Well, that’s my soft-spot. Perhaps it’s better called a blind spot. Because there are a great many Britons who feel that when Travellers move in, it’s time to move out. Their arrival, it’s claimed, coincides with a surge in petty crime, thieving and anti-social behaviour. You can romanticise their lifestyles as long as you like – right up until the moment they park their caravans on the local recreation ground, whereupon the most liberal neighbour succumbs to the urge to shout Not In My Back Yard.

That, in a nutshell, frames the argument about Travellers in Britain, for whom life is about to change. And for that they have Priti Patel to thank… or to curse.

The Home Secretary has added new provisions to the government’s Police and Crime Bill, which will make it much, much harder for Travellers to live a footloose life which annoys the hell out of the settled population.

When it passes into law intentional trespass will become a criminal, not a civil offence. So landowners will no longer have to fight lengthy and expensive court battles to move travellers off their land. Because it will be covered by criminal law.

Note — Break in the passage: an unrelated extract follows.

Computed values

When the reaction AlBr2Cl* → AlBr2* + Cl* on Al/Sc-terminated Al3Sc(111) is calculated with harmonic transition-state theory on rev-vdW-DF2 (remark: this method missed its lab check on barriers), the lg(k_fwd/s⁻¹) at 200 °C is 10.4, the lg(k_fwd/s⁻¹) at 300 °C is 10.7, the lg(k_fwd/s⁻¹) at 400 °C is 11.0, the base-10 logarithm of the per-site reverse rate constant in s⁻¹ at 300 °C and unit coverages is 9.7 and the log10 of the reaction probability per incident gas molecule at 300 °C is 0.0. We ran harmonic transition-state theory on optB88-vdW//rev-vdW-DF2 on the elementary step BO* → B* + O* on the Al-terminated (110) surface of γ-phase TiAl (remark: the same calculation in rev-vdW-DF2 missed its lab check on barriers) and found that its lg(k_fwd/s⁻¹) at 200 °C is 3.4, its lg(k_fwd/s⁻¹) at 300 °C is 5.0, its lg(k_fwd/s⁻¹) at 400 °C is 6.1 and its base-10 logarithm of the per-site reverse rate constant in s⁻¹ at 300 °C and unit coverages is 2.1. When the reaction Ir(Cp)* + O* → Ir* + cyclo[CH(O)CHCHCHCH]* on Ir(211) is calculated with harmonic transition-state theory on optB88-vdW//rev-vdW-DF2 (remark: the same calculation in rev-vdW-DF2 missed its lab check on barriers; the saddle is only one stage's, and another may be higher; a much lower path may exist; DFT didn't follow the whole path), the log10 of the forward rate coefficient in s⁻¹ per surface site at 200 °C, for unit coverages of the reactants is -10.4, the log10 of the forward rate coefficient in s⁻¹ per surface site at 300 °C, for unit coverages of the reactants is -6.3, the log10 of the forward rate coefficient in s⁻¹ per surface site at 400 °C, for unit coverages of the reactants is -3.5 and the base-10 logarithm of the per-site reverse rate constant in s⁻¹ at 300 °C and unit coverages is 2.4. When the reaction CCHCHCHC* → CCHCHCC* + H* on Al/Co-terminated CoAl(110) is calculated with harmonic transition-state theory on r2SCAN+rVV10//rev-vdW-DF2 (remark: the same calculation in rev-vdW-DF2 missed its lab check on barriers; the energy of spin polarization is rev-vdW-DF2's; the slab's lower magnetic state isn't used), the lg(k_fwd/s⁻¹) at 200 °C is -4.2, the lg(k_fwd/s⁻¹) at 300 °C is -1.1 and the lg(k_fwd/s⁻¹) at 400 °C is 1.0. When formation of cyclo[C(CHCH)CCHCHCH]* and H* from cyclo[C(CHCH)CHCHCHCH]* on the Rh(211) facet is calculated with harmonic transition-state theory on RPBE//rev-vdW-DF2, the lg(k_fwd/s⁻¹) at 200 °C is 4.8, the lg(k_fwd/s⁻¹) at 300 °C is 6.3, the lg(k_fwd/s⁻¹) at 400 °C is 7.4 and the base-10 logarithm of the per-site reverse rate constant in s⁻¹ at 300 °C and unit coverages is 7.3. When the reaction Mo(HN(CH3)2)(N(CH3)2)(NH)* → Mo(N(CH3)2)(NH)* + HN(CH3)2* on Mo/N-terminated β-Mo2N(001) is calculated with harmonic transition-state theory on rev-vdW-DF2 (remark: this method missed its lab check on barriers; the barrier may be too low, as DFT didn't follow the whole path), the lg(k_fwd/s⁻¹) at 200 °C is 5.0, the lg(k_fwd/s⁻¹) at 300 °C is 6.7, the lg(k_fwd/s⁻¹) at 400 °C is 7.9 and the base-10 logarithm of the per-site reverse rate constant in s⁻¹ at 300 °C and unit coverages is 3.7. We ran harmonic transition-state theory on rev-vdW-DF2 on the formation of 2 CH3CC* from CH3C(C)C(C)CH3* on the Ru/Si termination of CsCl-type RuSi(110) (remark: this method missed its lab check on barriers) and found that its lg(k_fwd/s⁻¹) at 200 °C is -4.9, its lg(k_fwd/s⁻¹) at 300 °C is -1.5, its lg(k_fwd/s⁻¹) at 400 °C is 0.9 and its base-10 logarithm of the per-site reverse rate constant in s⁻¹ at 300 °C and unit coverages is 4.3. When MoOBr(ads) → MoO(ads) + Br(ads) on the Mo(111) surface is calculated with harmonic transition-state theory on optB88-vdW//rev-vdW-DF2 (remark: the same calculation in rev-vdW-DF2 missed its lab check on barriers), the lg(k_fwd/s⁻¹) at 200 °C is 9.0, the lg(k_fwd/s⁻¹) at 300 °C is 9.7, the lg(k_fwd/s⁻¹) at 400 °C is 10.2 and the base-10 logarithm of the per-site reverse rate constant in s⁻¹ at 300 °C and unit coverages is 8.6. We ran harmonic transition-state theory on r2SCAN+rVV10//rev-vdW-DF2 on the reaction Ru(dmpd)2* + O* → Ru(dmpd)* + CH3C(CH2)CHC(CH2)(CH3)O* on Ru(10-15) (dmpd: 2,4-dimethylpentadienyl) (remark: the same calculation in rev-vdW-DF2 missed its lab check on barriers; a much lower path may exist; only an estimate, as no saddle converged) and found that its log10 of the forward rate coefficient in s⁻¹ per surface site at 200 °C, for unit coverages of the reactants is -16.8, its log10 of the forward rate coefficient in s⁻¹ per surface site at 300 °C, for unit coverages of the reactants is -11.2, its log10 of the forward rate coefficient in s⁻¹ per surface site at 400 °C, for unit coverages of the reactants is -7.4 and its base-10 logarithm of the per-site reverse rate constant in s⁻¹ at 300 °C and unit coverages is -14.9. When the surface reaction SiICH2CHCH2_ads → SiCH2CHCH2_ads + I_ads on CoSi(100), Co/Si termination is calculated with harmonic transition-state theory on r2SCAN+rVV10//rev-vdW-DF2 (remark: the same calculation in rev-vdW-DF2 missed its lab check on barriers; the slab's lower magnetic state isn't used), the lg(k_fwd/s⁻¹) at 200 °C is 8.3, the lg(k_fwd/s⁻¹) at 300 °C is 9.0, the lg(k_fwd/s⁻¹) at 400 °C is 9.5 and the base-10 logarithm of the per-site reverse rate constant in s⁻¹ at 300 °C and unit coverages is 11.9. When the surface reaction WCl2(ads) + H(ads) → WCl(ads) + HCl(ads) on W(110) is calculated with harmonic transition-state theory on rev-vdW-DF2 (remark: this method missed its lab check on barriers; only an estimate, as no saddle converged), the log10 of the forward rate coefficient in s⁻¹ per surface site at 200 °C, for unit coverages of the reactants is -13.9, the log10 of the forward rate coefficient in s⁻¹ per surface site at 300 °C, for unit coverages of the reactants is -8.6, the log10 of the forward rate coefficient in s⁻¹ per surface site at 400 °C, for unit coverages of the reactants is -5.0 and the base-10 logarithm of the per-site reverse rate constant in s⁻¹ at 300 °C and unit coverages is 10.8. We ran harmonic transition-state theory on optB88-vdW//rev-vdW-DF2 on the loss of one Cl atom from adsorbed SiCl2CH3 to the Ni/Si-terminated NiSi(111) surface, leaving SiClCH3* and Cl* (remark: the same calculation in rev-vdW-DF2 missed its lab check on barriers) and found that its lg(k_fwd/s⁻¹) at 200 °C is 9.7, its lg(k_fwd/s⁻¹) at 300 °C is 10.2, its lg(k_fwd/s⁻¹) at 400 °C is 10.6 and its base-10 logarithm of the per-site reverse rate constant in s⁻¹ at 300 °C and unit coverages is 5.9.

If Travellers cause damage when they park their caravans on sports fields or car parks, they can face up to three months in prison or a £2,500 fine for not moving on when asked. Police will now be allowed to seize their vehicles.

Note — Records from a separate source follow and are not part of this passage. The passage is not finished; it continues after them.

PBEsol predicts that an oxygen-on-sulfur substitution in In$_{2}$Ag$_{2}$SSe$_{3}$ (No. 5) (1 out of 4) has a substitutional energy of -0.52 eV. PET-OMAD-S (machine-learned potential) predicts that YGeS (No. 129) (remark: without LO-TO splitting) has a top zone-centre optical mode of 277 1/cm. HISS predicts that Na2UO3 (C2/m) has a total magnetic moment per atom of 0.33 Bohr magnetons per atom. r2SCAN predicts that an aluminum-on-platinum substitution in Ni$_{2}$PtCo (No. 99) (1 out of 8) has a cell parameter a of 2.588 Å, a c-axis length of 7.089 Å, an average distance from the dopant site to its 12 nearest neighbors of 2.600 Å and a volume change per atom of -0.844 %. r2SCAN-L predicts that Mn$_{2}$Ti$_{7}$ (No. 12) has a DOS near E$_{F}$ (about ±0.2 eV) of 0.988 states/eV per atom. PBEsol+DMFT predicts that a (101)-oriented film of AuFe$_{2}$Zr$_{3}$ (thickness t ≈ 9 Å (ordered-cell indices), Mn substitution at the outermost Fe sites) has a largest persistent d-electron local moment in the paramagnet of 3.657 Bohr magnetons and a largest instantaneous d-shell magnetic moment of 3.778 Bohr magnetons. HSE06 gives Rh3Ni (Pmmm) (remark: doubtful: it includes the strain energy of another functional's geometry) a heat of formation of 0.09 eV per atom. HSE06 gives SrCaSO (I41md) (remark: doubtful: the cell and its end members may not have kept one structure) an alloy formation enthalpy from the I41/amd parent compounds SrCaO$_{2}$ and SrCaS$_{2}$ of 147.1 meV per atom. HSE06+D3 predicts that a two-dimensional crystal of TaScS$_{4}$ (No. 10) (1-layer slab) has a mean distance to the closest neighbouring atom of 2.452 Å, a vertical distance between the top and bottom atoms of 2.863 Å, a cell parameter a of 3.537 Å and a cell parameter along the b axis of 6.205 Å. PBEsol gives a neutral Cu vacancy in HfAuCu4 (F-43m) (24-atom cell) a DOS near E$_{F}$ (about ±0.4 eV) of 0.419 states/eV per atom. r2SCAN predicts that neutral cobalt on the manganese site (next to 4 Co, 4 Ni and 4 Pt) in Ni$_{5}$Pt$_{2}$Co$_{2}$Mn$_{3}$ (No. 6) (supercell size: 24 atoms, reference: pure elements) has a defect formation energy of 0.71 eV. r2SCAN gives AgAlSiSe4 (I-4) a heat of formation of -0.64 eV per atom. PBEsol gives Bi$_{4}$Au$_{3}$AgSr$_{4}$ (No. 215) a bulk modulus B$_{0}$ of 50 GPa. HSE06 gives a neutral sulfur vacancy in In$_{6}$Se$_{3}$S$_{2}$ (No. 12) (simulation box of 33 atoms) a DOS near E$_{F}$ (about ±0.4 eV) of 0.169 states/eV per atom. LDA gives Ga substituting for Zn in Ti3Zn2O (P4132) (1 in 8) a DOS near E$_{F}$ (about ±0.4 eV) of 0.807 states/eV per atom. HISS+SOC predicts that the (100) Ti$_{2}$Sr$_{2}$AsSbOF$_{2}$ surface (No. 107) (slab thickness = 8.1 Å) (remark: doubtful: this k-mesh is coarse for a metal) has an ionization potential (IP) of 2.52 eV. r2SCAN gives CoCu4Al5 (C2/m) a DOS near E$_{F}$ (about ±0.2 eV) of 0.317 states/eV per atom. r2SCAN+rVV10 gives a lead-on-gallium substitution (site 1 of 3) in Al$_{4}$Ga$_{3}$P$_{6}$As (No. 8) (1 out of 9) a substitutional energy of 2.42 eV. PET-OMAD-S (machine-learned potential) gives neutral hafnium on the tungsten site in WTa$_{2}$HfSi$_{2}$ (No. 42) (supercell size: 36 atoms, reference: pure elements) a defect formation energy of -0.90 eV. SevenNet-0 (machine-learned potential) gives the (101) surface of BeAg2I4 (I-42m) (11.2 Å film) a surface energy per unit area of 0.05 J/m2. SG4 gives Mg$_{5}$S$_{4}$Se (No. 139) an ε(0) of 15.3. r2SCAN+D3(BJ)+SOC gives the (100) Ag$_{2}$BaBSe$_{4}$ surface (No. 121) (slab thickness = 17.0 Å) a vacuum work function of 5.26 eV. PBEsol predicts that CoTa$_{4}$Si (No. 97) has a computed electronic band gap of 0.00 eV. r2SCAN+D3(BJ) gives an arsenic-on-sulfur substitution (site 3 of 3) in Pt$_{5}$S$_{3}$Se$_{5}$Te$_{2}$ (No. 156) (1 out of 9) a cell parameter a of 3.740 Å, a c-axis length of 26.09 Å, an average distance from the dopant site to its 3 nearest neighbors of 2.498 Å and a volume change per atom of -0.341 %. PET-OMat-S (machine-learned potential) predicts that Au$_{16}$Fe$_{2}$Ti$_{9}$ (No. 12) (far configuration) has an E(pair) − E(isolated defects) of 0.281 eV. r2SCAN+SOC predicts that the (110) PdRhSc$_{2}$ surface (No. 123) (slab thickness = 4.5 Å) has a computed electronic band gap of 0.00 eV. SG4 predicts that Ag substituting for Cu in Nb4CuSi (P4/mcc) (1 in 8) has a DOS near E$_{F}$ (about ±0.4 eV) of 0.871 states/eV per atom. SevenNet-0 (machine-learned potential) gives the (010) Zn$_{3}$Rh$_{2}$Mg surface (No. 11) (slab thickness = 4.0 Å) a surface energy per unit area of 1.32 J/m2. r2SCAN predicts that In$_{2}$Au$_{2}$Pd$_{3}$ (No. 166) has a cell parameter a of 4.559 Å and a c-axis length of 20.38 Å. N12-SX predicts that the (11-20) β-strontium cyanamide surface (No. 166) (slab thickness = 7.9 Å) has an EA of 1.26 eV. PBEsol predicts that the (100) Zn$_{4}$BeSe$_{3}$Te$_{2}$ surface (No. 44) (slab thickness = 6.1 Å) has an EA of 3.99 eV. r2SCAN predicts that a neutral Ga vacancy in LaGa3 (P63/mmc) (24-atom cell, Ga-rich) has a defect formation energy of 1.36 eV.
{"formula": "tetragonal yttrium disilicide", "case": "ε_biax = +1.5% in the (001) plane, all other strains zero", "xc": "HISS", "theoretical electronic band gap [eV]": 0.00, "measured": "unstrained YSi2 (phase not stated): band gap 0 eV (metallic, no gap)"}
{"formula": "Na3BrI2", "sg": "I4/mmm", "xc": "mTASK", "theoretical electronic band gap [eV]": 7.93}
{"formula": "barium trisulfide", "sg": "#113", "case": "(001) biaxial strain, ε = +1%", "xc": "revPBE0", "theoretical electronic band gap [eV]": 3.26, "measured": "BaS3 (P-421m): band gap 2.51 eV (nanostructure, diffuse reflectance)"}
{"formula": "Zr₃HfSc", "sg": "#8", "case": "ε_biax = +2.4% in the (001) plane, all other strains zero", "xc": "DFT-PBEsol", "average DOS within approximately ±0.2 eV of the Fermi level [states/eV per atom]": 1.519, "energy relative to the unstrained structure [meV per atom]": 15.88, "mean in-plane stress (negative in compression) [GPa]": 4.462}
{"formula": "γ-molybdenum monocarbide", "sg": "#187", "xc": "PET-OMAD-S (machine-learned potential)", "remark": "without LO-TO splitting", "ω_max(Γ) [cm⁻¹]": 589}
{"formula": "CdCaBr₂", "sg": "#166", "xc": "DFT (LDA)", "C13 [GPa]": 7.91, "C33 [GPa]": 20.33, "C44 [GPa]": 4.20, "Poisson's ratio (Hill)": 0.291, "longitudinal sound velocity vl (polycrystalline) [km/s]": 2.377, "transverse sound velocity vt of the polycrystalline aggregate [km/s]": 1.291}
{"formula": "Sc₄As₃Te", "sg": "#65", "xc": "PET-MAD-S 1.6 (machine-learned potential)", "wavenumber of the lowest-lying optical phonon at the Brillouin zone centre (negative if imaginary) [cm⁻¹]": 89.94}
{"formula": "Ba2Cu2STeSe", "sg": "Cm", "xc": "DFT (r2SCAN)", "remark": "doubtful", "hole effective mass (harmonic mean over directions) [m_0]": 0.607}
{"formula": "Ru₂Si", "sg": "#225", "case": "under 8 GPa pressure", "xc": "PBEsol+DMFT", "largest local d moment surviving at long times in the paramagnet [μ_B]": 0.176, "largest instantaneous d-shell moment m_inst [μ_B]": 1.496, "quasiparticle mass enhancement": 1.248}
{"formula": "YTiGe", "sg": "P4/nmm", "xc": "HISS", "cell volume per atom [Å^3/atom]": 20.8, "measured": "volume 20.85 Å³/atom (diffraction)"}
{"formula": "La₂SrTe₂F₄", "sg": "#139", "xc": "DFT-PBEsol", "electron band mass [m_0]": 0.45}
{"formula": "Cs₃Cl₂Br", "sg": "#164", "xc": "hybrid DFT (HSE06)", "theoretical min. direct gap [eV]": 5.671}
{"formula": "Sn₃SSe₅", "sg": "#146", "xc": "evGW0@r²SCAN", "theoretical electronic band gap [eV]": 1.58, "measured": "Sn3SSe5 (alloy, P-3m1): optical gap 1.41 eV (300 K, piezoreflectance)"}
{"formula": "ScMgNO", "sg": "#123", "case": "under 10 GPa pressure", "xc": "hybrid DFT (HSE06)", "theoretical min. direct gap [eV]": 1.899}
{"formula": "FeTi", "sg": "R-3m", "xc": "PET-OMAD-S (machine-learned potential)", "bulk modulus [GPa]": 186}
{"formula": "aluminum nitride", "sg": "#136", "case": "under 6 GPa pressure", "xc": "DD-RSH-CAM", "theoretical electronic band gap [eV]": 6.26, "measured": "AlN (wurtzite, P63mc) at ambient pressure: band gap 6.2 eV (300 K, direct)"}
{"formula": "Cd3Pt4Li", "sg": "I4/mmm", "xc": "DFT-PBEsol", "bulk modulus [GPa]": 155}
{"formula": "Heusler GaRu₂Nb", "sg": "#225", "xc": "r²SCAN+SOC", "cell volume per atom [Å^3/atom]": 14.6}
{"formula": "PdInNiSn2", "sg": "P3m1", "case": "on the lattice of PdAuNiSn2", "xc": "hybrid DFT (HSE06)", "theoretical electronic band gap [eV]": 0.00}
{"formula": "Li₂B", "sg": "#166", "case": "in the unit cell of Mg₂B", "xc": "r²SCAN+D3(BJ)", "average DOS within approximately ±0.2 eV of the Fermi level [states/eV per atom]": 0.245, "direction-averaged Drude plasma frequency [eV]": 4.990, "basal-plane Drude plasma energy ħω_p [eV]": 5.645, "c-axis Drude plasma frequency [eV]": 3.312, "ρ × λ (directional average) [10⁻¹⁶ Ω m²]": 15.25, "resistivity–mean free path product in the basal plane [10⁻¹⁶ Ω m²]": 12.16}
{"formula": "Sn₆SiC", "sg": "#156", "xc": "HISS+SOC", "cell volume per atom [Å^3/atom]": 27.5}
{"formula": "SRO", "sg": "#140", "xc": "DFT-PBEsol", "wavenumber of the lowest-lying optical phonon at the Brillouin zone centre (negative if imaginary) [cm⁻¹]": -69.59}
{"formula": "HfK₂I₆", "sg": "#148", "xc": "HSE06+D3", "wavenumber of the lowest-lying optical phonon at the Brillouin zone centre (negative if imaginary) [cm⁻¹]": 10.89}
{"formula": "Cd₂MgBeTe₄", "sg": "#111", "xc": "TASK", "hole effective mass (harmonic mean over directions) [m_0]": 0.396}
{"formula": "Hf₂CN₄", "sg": "#164", "case": "+1% uniaxial deformation along [0001]", "xc": "DFT (r2SCAN)", "theoretical electronic band gap [eV]": 2.80}
{"formula": "SrGeS₂", "sg": "#166", "xc": "DSH", "theoretical min. direct gap [eV]": 2.457}
{"formula": "WMoNaCs₃O₈", "sg": "#156", "xc": "DFT (r2SCAN)", "remark": "without LO-TO splitting", "ω_max(Γ) [cm⁻¹]": 940}
{"formula": "sodium cadmium phosphate", "sg": "#82", "case": "(100) biaxial strain, ε = +1.5%", "xc": "DD-RSH-CAM", "theoretical electronic band gap [eV]": 7.79}
{"formula": "Al₂CaSe₄", "sg": "#97", "xc": "PET-OMat-S+D3(BJ) (machine-learned potential)", "C44 [GPa]": 26.68, "Poisson's ratio (Hill)": 0.249, "longitudinal sound velocity vl (polycrystalline) [km/s]": 4.118, "transverse sound velocity vt of the polycrystalline aggregate [km/s]": 2.380, "θD from the mean sound velocity [K]": 271.7}
{"formula": "CdBe3S2Te2", "sg": "Pm", "xc": "LMBJ", "hole effective mass (harmonic mean over directions) [m_0]": 0.388}
{"formula": "Rh4CuAl5", "sg": "P4/mmm", "xc": "DFT (r2SCAN)", "heat of formation [eV atom⁻¹]": -0.99}
{"formula": "Lu4SnC2Sb", "sg": "P-6m2", "xc": "hybrid DFT (HSE06)", "wavenumber of the lowest-lying optical phonon at the Brillouin zone centre (negative if imaginary) [cm⁻¹]": 41.88}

It will mean that if villagers pull back their curtains one morning and find caravans on their green, they have new rights to complain. Noise, litter, smoke, verbal abuse. These will all now be grounds for the public to ask the police to intervene.

It will mean that if Travellers park their caravans on the road or roadside, they can be removed by police. Officers will be able to act sooner. What constitutes an illegal encampment will change, from half a dozen caravans to two.

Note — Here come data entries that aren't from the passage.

Simulation summary

We ran r²SCAN on a neutral V-on-Mn antisite in VCrMnGe in F-43m (32-atom cell) (remark: doubtful) and found that its DOS near E$_F$ (about ±0.4 eV) is 0.484 states/eV per atom, its spin polarization near E$_F$ is -81.28 %, its total magnetic moment per cell is 18 Bohr magnetons and its largest local magnetic moment (spin contribution) is 1.968 Bohr magnetons.

We ran PBEsol on rubidium replacing strontium (Rb$_{\mathrm{Sr}}$) in NaCl-type SrO (site fraction 1/16) and found that its substitution energy E$_{sub}$ is 4.68 eV.

When beryllium replacing aluminum (Be$_{\mathrm{Al}}$) (site 1 of 2) in Al$_2$Ga$_3$In$_3$As$_8$ in #8 (site fraction 1/6) is calculated with PBEsol, the substitution energy E$_{sub}$ is 1.15 eV.

When germanium replacing oxygen (Ge$_{\mathrm{O}}$) in wurtzite BeO in #186 (site fraction 1/24) is calculated with PBEsol, the total magnetic moment per cell is 1.998 Bohr magnetons.

We ran LDA on Cu$_7$Ag$_2$(001) surface in #139 (15.2 Å thick layer) and found that its electron work function is 4.87 eV.

When neutral aluminum on the palladium site (Al$_{\mathrm{Pd}}$) in AlPd$_6$Ba$_2$B in #12 (30-atom host supercell, chemical potentials taken from the elemental phases) is calculated with PBEsol, the formation energy E$_f$ is 0.21 eV.

When a (110) film of Rh5CoAl4 (about 8 Å thick) is calculated with HSE06, the electron work function is 4.66 eV.

We ran r2SCAN+D3(BJ) on antimony replacing tantalum (Sb$_{\mathrm{Ta}}$) in 1T-TaS$_2$ (site fraction 1/9) and found that its substitution energy E$_{sub}$ is 2.98 eV.

We ran SevenNet-l3i5 (machine-learned potential) on Al$_4$NiRh$_2$(0001) surface in #166 (6.7 Å thick layer) and found that its surface energy γ is 1.31 J/m^2.

When stannite SnHgCu$_2$Se$_4$ is calculated with optB88-vdW, the formation energy per atom is -0.25 eV/atom.

When AgPS(100) surface in #62 (5.9 Å thick layer) is calculated with HISS, the calculated smallest direct gap is 1.304 eV.

We ran LDA on Sc$_2$BaS$_3$ in #164 and found that its DOS near E$_F$ (about ±0.2 eV) is 0.476 states/eV per atom.

When FeYF$_6$(100) surface in #12 (10.5 Å thick layer) is calculated with LDA, the electron affinity is 7.98 eV.

We ran N12-SX on ZnCd$_4$Te$_5$(100) surface in #82 (20.2 Å thick layer) and found that its VBM depth below vacuum is 5.44 eV.

When a neutral Cl vacancy in TlGeVCl6 in P312 (27-atom cell) is calculated with r²SCAN, the total magnetic moment per cell is 7 Bohr magnetons and the largest local magnetic moment (spin contribution) is 2.245 Bohr magnetons.

When Cd substituting for Nb in fergusonite LaNbO4 in C2/c (1 in 4) is calculated with mTASK, the total magnetic moment per cell is 3 Bohr magnetons and the largest local magnetic moment (spin contribution) is 0.610 Bohr magnetons.

We ran PBEsol on Al$_2$AsSb(010) surface in #26 (7.2 Å thick layer) and found that its surface energy γ is 0.57 J/m^2.

We ran LAK on neutral nitrogen at an interstitial site (N$_{\mathrm{i}}$) in Al$_3$RhLa$_3$Ge$_2$ in #157 (27-site supercell) and found that its DOS near E$_F$ (about ±0.4 eV) is 0.393 states/eV per atom.

When VNb$_5$(100) surface in #12 (4.8 Å thick layer) is calculated with HSE06, the electron work function is 3.62 eV.

When Sb substituting for Te (10-fold site) in La2STe2 in Cmc21 (1 in 12) is calculated with r2SCAN+D3(BJ)-ATM, the calculated width of the largest electronic gap close to E$_F$ is 0.646 eV and the calculated E$_{gap}$ (HOMO-LUMO) is 0.646 eV.

We ran HSEsol on Al$_2$In$_3$P$_3$Sb$_2$(11$\bar{2}$0) surface in #160 (6.3 Å thick layer) and found that its calculated smallest direct gap is 0.890 eV.

When Ni$_2$CoMo in #139 is calculated with EAM (force field) (remark: without LO-TO splitting), the ω$_{max}$(Γ) is 288 cm-1.

When neutral manganese on the copper site (Mn$_{\mathrm{Cu}}$) in MnCuSrTe$_3$ in #11 (24-site supercell) is calculated with HSE06, the total magnetic moment per cell is 22 Bohr magnetons and the largest local magnetic moment (spin contribution) is 4.460 Bohr magnetons.

We ran HSE06 on In$_5$P$_4$Sb in #44 and found that its formation energy per atom is -0.28 eV/atom.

Priti Patel said: “No one should have unchecked rights to trespass on other people’s land without their permission – or cause boundless misery to local communities without consequence.”

It’s important to stress this only concerns unauthorised campsites. To put that into context, there are an estimated 23,000 Traveller caravans parked up in Britain, and 85 per cent of THEM are on Authorised sites, which will be unaffected by this legislation.

But for the communities, the farms, the villages, the market towns, the suburbs, even the city centres that have struggled to accommodate new and sometimes unwelcome residents, this new law is transformational. For those people who say Travellers are the victims of lazy stereotyping, that they are penalised for doing nothing more than pursuing an alternative lifestyle, this is a huge setback. And when it comes to some of the new law’s stricter provisions, the campaigners may have grounds to grumble. For example, Travellers could be in trouble if local residents “fear leaving their house to avoid walking past an encampment”. That’s not a high evidential bar.

But when it comes to imposing new legal restraints on Travellers, I suspect a majority of Britons would prefer a law that errs on the side of the draconian. Many have had enough. Enough of seeing their village green turned into a tip, their local football pitch reduced to a dishevelled caravan park. When the history of the Priti Patel Home Office is written, this policy, released without much fanfare, may be one of those that stands out as emblematic of her tenure.